The decision, due by Jan. 30, will affect some 6,000 Syrians. If their status is withdrawn, they could lose the ability to work in the United States and face possible deportation back to Syria, where the war rages into a seventh year.

President Donald Trump’s administration has demonstrated deep skepticism toward TPS, a program established by Congress in 1990 to provide temporary reprieve for immigrants whose home countries face disaster or conflict.

Since Trump took office, DHS has announced an end to protections for immigrants from El Salvador, Haiti, Nicaragua and Sudan. It has extended the protection for South Sudanese, and deferred a decision on Hondurans to later this year.

Administration officials have criticized previous presidents for leaving the status in place long after the crises that prompted it were over.

Stephen Yale-Loehr, a law professor at Cornell University, said the decision on Syria could indicate whether the administration dislikes the entire concept of TPS or simply thinks it was too leniently renewed in the past.

“If the administration wants to make it known that they are considering whether to extend TPS on a case-by-case basis, Syria presents a much clearer case why it should be extended,” Yale-Loehr said. If they rescind the protection for Syrians, “then it signals that they think the concept and philosophy of TPS is unwarranted.”

A DHS spokesman said the administration has not made a decision on Syria’s TPS, which was put in place in 2012, the year after the war began.

Some groups traditionally critical of the program are holding back in Syria’s case. Roy Beck, president of Numbers USA, which favors immigration restrictions, said the group has not taken an official position on whether TPS for Syrians should be rescinded. The group supported ending protections for immigrants from El Salvador, Haiti, Nicaragua, and Honduras.

‘DANGEROUS SIGNAL’

Alala said he came under suspicion from the government of President Bashar al-Assad when he refused to participate in pro-government rallies. He also quietly helped families fleeing government air strikes with humanitarian aid.

Alala and his family are awaiting a decision on their asylum application, which they made in 2013. In the meantime, he dreads the prospect of being sent back.

“The war is still going on in most of Syria, so it’s not safe from my perspective for anyone to go back there,” he said.

There is widespread agreement that civilians are in grave danger in Syria, a fact acknowledged by Secretary of State Rex Tillerson in a speech this month.

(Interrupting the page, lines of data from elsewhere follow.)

Neural-network predictions (not first-principles results)

gallium telluride(20-1) slab in C2/m, no. 12 / ML-r²SCAN+rVV10 / ionization potential: 5.21 eV
PbHfO3/KNbO3 heterostructure, pseudomorphic on SrSnO3(001) / an ML model of a dielectric-dependent hybrid + SOC (remark: this method failed a lab check) / valence band offset (PbHfO3 relative to KNbO3): 0.68 eV
Mg2AlB4O in R-3m, no. 166 / ML-r2SCAN meta-GGA / incompressibility: 172 GPa
intermetallic La2ZnGa7 in P-1, no. 2 / ML-r2SCAN meta-GGA / intrinsic resistivity at 300 K: 36.9 μΩ-cm
AcMg2H7 (actinium magnesium hydride) in P4_12_12, no. 92 / ML-r2SCAN meta-GGA / incompressibility: 60 GPa
Si(110)–LaNi3 interface, with Te segregation / ML-r2SCAN meta-GGA / specific interfacial energy: -0.78 J/m^2
BaY2MnFeBi2O9 in P2_1, no. 4 / ML-r2SCAN meta-GGA / shear modulus: 38.1 GPa
orthorhombic CuTe(001) contact on tetragonal GeO2(110), fit 3 / ML-r²SCAN+rVV10 with HSE06 band edges (remark: this method failed a lab check) / n-type SBH: 0.11 eV
Pd5Pb in C2/m / ML-DFT (PBEsol) / formation energy per atom: -0.19 eV atom⁻¹
ZnO(000-1)–Y2In interface / ML-r²SCAN with HSE06 band edges (remark: this method failed a lab check) / n-type SBH: -0.05 eV
CsMnP4O12 in P21 / ML-r²SCAN+U / direction-averaged coefficient of linear thermal expansion (CLTE) at 300 K: 10.9 ppm/K
P-6m2 GaSe(0001) on P3121 GeO2(10-10) / ML-r²SCAN+rVV10 with HSE06 band edges / valence band offset (GaSe relative to GeO2): 3.58 eV
Zn3Ge2Bi2Pd3(101) slab in I4_1/amd, no. 141 / ML-r2SCAN meta-GGA / E_ads(C) from r2SCAN: 3.93 eV
Nd9Bi3W2O24 (neodymium bismuth tungsten oxide) in P1, no. 1 / ML-r2SCAN meta-GGA / hole eff. mass: 5.3 m₀
amorphous C40Si23B33N4 at 2.850 g/cm³ / ML-r²SCAN+rVV10 (remark: a learned potential made the glass) / formation energy per atom (E_form): 0.14 eV atom⁻¹
zirconyl sulfate in C2/c, no. 15 / ML-r²SCAN, quasi-harmonic to first order / r2SCAN-calculated average linear thermal expansivity at T = 300 K: 7.2 ppm/K
amorphous GeSiOx (Ge:Si = 80:20) / ML-r²SCAN+rVV10 (remark: a learned potential made the glass) / formation energy per atom (E_form): -1.97 eV atom⁻¹
amorphous Sb0.48S0.27Te0.25 / ML-r²SCAN with HSE06's shift (remark: a learned potential made the glass; this method failed a lab check) / estimated Tauc bandgap E_g: 0.75 eV
MgZn3S4 (magnesium zinc sulfide) in R-3, no. 148, temperature: 300 / ML-r²SCAN+rVV10 / r2SCAN-BTE orientationally averaged lattice thermal conductivity at 300 K in the isotopically pure limit: 13.5 W m⁻¹ K⁻¹
Cr2Cu3As12WAu6 in Cmc21 / ML-r2SCAN meta-GGA / incompressibility: 85 GPa
MgS0.4375Se0.5625/Al0.875Ga0.125As0.1875Sb0.8125 heterostructure, pseudomorphic on In0.25Al0.75Sb(001) / ML-HSE06 + SOC (remark: this method failed a lab check) / valence band offset (MgS0.4375Se0.5625 relative to Al0.875Ga0.125As0.1875Sb0.8125): -2.00 eV
Hf2As (hafnium arsenide) in I4_1/amd, no. 141 / ML-r2SCAN meta-GGA / direction-averaged coefficient of linear thermal expansion (CLTE) at 300 K: 7.7 ppm/K
Ni(111)–NbC(001) interface / ML-r²SCAN+rVV10 (remark: this method failed a lab check) / ideal work of separation (W_sep): 3.26 J/m^2
amorphous Si0.86Ta0.09La0.05Ox / ML-HSE06 hybrid DFT (remark: a learned potential made the glass) / estimated E_g including tail states: 5.72 eV
W5O2I5 in Cm, no. 8 / ML-r2SCAN meta-GGA / formation energy per atom: -0.54 eV atom⁻¹
SrPtH3 (strontium platinum hydride) in C2/c, no. 15 / ML-r²SCAN+rVV10 / incompressibility: 51.9 GPa
AgTaO3/BiAlO3 heterostructure, pseudomorphic on K0.5Na0.5NbO3(001) / an ML model of a dielectric-dependent hybrid + SOC (remark: this method failed a lab check) / conduction band offset (BiAlO3 relative to AgTaO3): -0.50 eV
Ba4Ca2NdAgHf8O24(101) slab in P1, no. 1 / ML-r2SCAN meta-GGA (remark: 4f levels left out) / ionization potential: 4.94 eV
Mg3FeInN4 (magnesium iron indium nitride) in C222_1, no. 20, (310) surface plane / ML-r2SCAN meta-GGA / ionization potential: 3.78 eV
intermetallic Y2AgSn3 in Cmmm, no. 65 / ML-r²SCAN+rVV10 / incompressibility: 71 GPa
trigonal TiSe2(0001) deposited on cubic MgAl2O4(100) / ML-r²SCAN+rVV10 (remark: this method failed a lab check) / separation work: 0.47 J/m^2
Ti3SnO8 in R-3m, at 300 K / ML-r2SCAN meta-GGA / κ_lat without phonon-isotope scattering: 7.2 W m⁻¹ K⁻¹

“Assad has gassed his own people, he has barrel-bombed entire villages and urban neighborhoods,” Tillerson said. “Those abuses continue to this day.”

 

The United Nations High Commissioner for Refugees “believes that the conditions for refugees to return in safety and dignity are not yet in place in Syria,” said Andrej Mahecic, a UNHCR spokesman.

Although the number of Syrians affected by the TPS decision is small compared to the number of Syrian refugees worldwide, advocates said stripping them of legal status could encourage countries hosting more Syrians to force them to return.

“With mounting pressure on Syrian refugees in Lebanon, Jordan and Turkey to return, the U.S. government’s termination of temporary protected status for Syrians would send a particularly dangerous signal that could impact far larger numbers of Syrians at serious risk of forced return,” said Bill Frelick, director of Human Rights Watch’s refugee program.

Turkey is host to three million Syrian refugees, and UNHCR had registered two million Syrians in Egypt, Iraq, Jordan and Lebanon as of January 2018.